Surfers formed the environmental organisation Ocean Defence earlier this year. It has its headquarters in Hobart. Ocean Defence does not accept government funding and represents the environmental and cultural aspirations of 2.3 million Australian surfers.

Ocean Defence lawyer, Mike Morehead, says:
"Latest figures reveal that commercial fishing and aquaculture contribute $1.8 billion to the Australian economy, the offshore petroleum industry $7.8 billion and the domestic marine tourism and recreation industry $15.2 billion. Surfing contributes around $5 billion to the Australian economy, entitling it to a say in any decisions made on strategies for ocean use."

Today, Australian surfers, through Ocean Defence, requested John Howard, Kim Beazley, Bob Brown, Pauline Hanson and the Democrats respond to the following concerns in order that the surfers of Australia can consider who to vote for in the forthcoming Federal Election:

1. Urgent need to start the process of healing of relations between aboriginal and non-aboriginal Australians. All surfers acknowledge that aboriginal people were the original custodians of Australia, that the beaches, reefs and point-breaks that provide surfable waves existed for many millennia in pristine condition under aboriginal stewardship, and that it is the colonising Europeans that have to take responsibility for trashing what they found here.   
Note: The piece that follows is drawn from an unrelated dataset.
Computed values

HoCuPb (space group P6₃mc, hexagonal), hole-type charge carriers by r²SCAN+SOC (remark: The undoped crystal's own electrons and holes change the coefficient by 10 μV/K or more up to 10²⁰ per cm³ at 300 K, up to 10²⁰ at 600 K and up to 10²¹ at 900 K, and the second set's often at heavier doping and lower temperature too. Those values, of which some even have their sign reversed, hang on the overlap, and on giving electrons and holes the same relaxation time. r2SCAN can close a real gap. In the DFT code and without spin-orbit coupling, HSE06 gives these bands no gap) → Seebeck coefficient at 900 K (doping 1e+18 per cm³) -34 μV/K, Seebeck coefficient at 900 K (doping 1e+19 per cm³) -34 μV/K, Seebeck coefficient at 900 K (doping 1e+20 per cm³) -32 μV/K, Seebeck coefficient at 900 K (doping 1e+21 per cm³) 10 μV/K
Sc₂S₃ (scandium(III) sulfide) (space group C2/c, monoclinic), at 300 K by DFT (r2SCAN) → lattice thermal conductivity (a) 4.9 W/(m K), lattice thermal conductivity (b) 4.9 W/(m K), lattice thermal conductivity (c) 6.0 W/(m K)
ScInSe3 (space group Cmc21) by r²SCAN+rVV10 → energy above hull 62 meV/atom, cohesive energy 4.26 eV/atom, density 5.16 g/cm³
RbSbS₂ (space group P1̄, triclinic), electron transport by HSE06+SOC → Seebeck coefficient at 900 K (doping 1e+18 per cm³) -739 μV/K, Seebeck coefficient at 900 K (doping 1e+19 per cm³) -540 μV/K, Seebeck coefficient at 900 K (doping 1e+20 per cm³) -342 μV/K, Seebeck coefficient at 900 K (doping 1e+21 per cm³) -144 μV/K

2. Urgent need for a National Ocean Commission to oversee the implementation of no-take, no-mining, no-pollution marine reserves. All political parties say they favour more marine reserves but there is no overall policy, no final aims and no timetable for the process.

3. Urgent national audit of National Heritage Trust funding recipients because in Tasmania for example, the largest Coast and Clean Seas sum by far (ten times more than the average) is reported to have gone to Australian Bulk Minerals to repaint their Port Latta facility. The greenwash must stop - Australians are not stupid.

4. Urgent stock-assessments of the 100 main fish species commercially fished in Australian waters because today the status of at least 59 of these fish species is unknown and at the very least Southern Bluefin Tuna must be acknowledged as "critically endangered".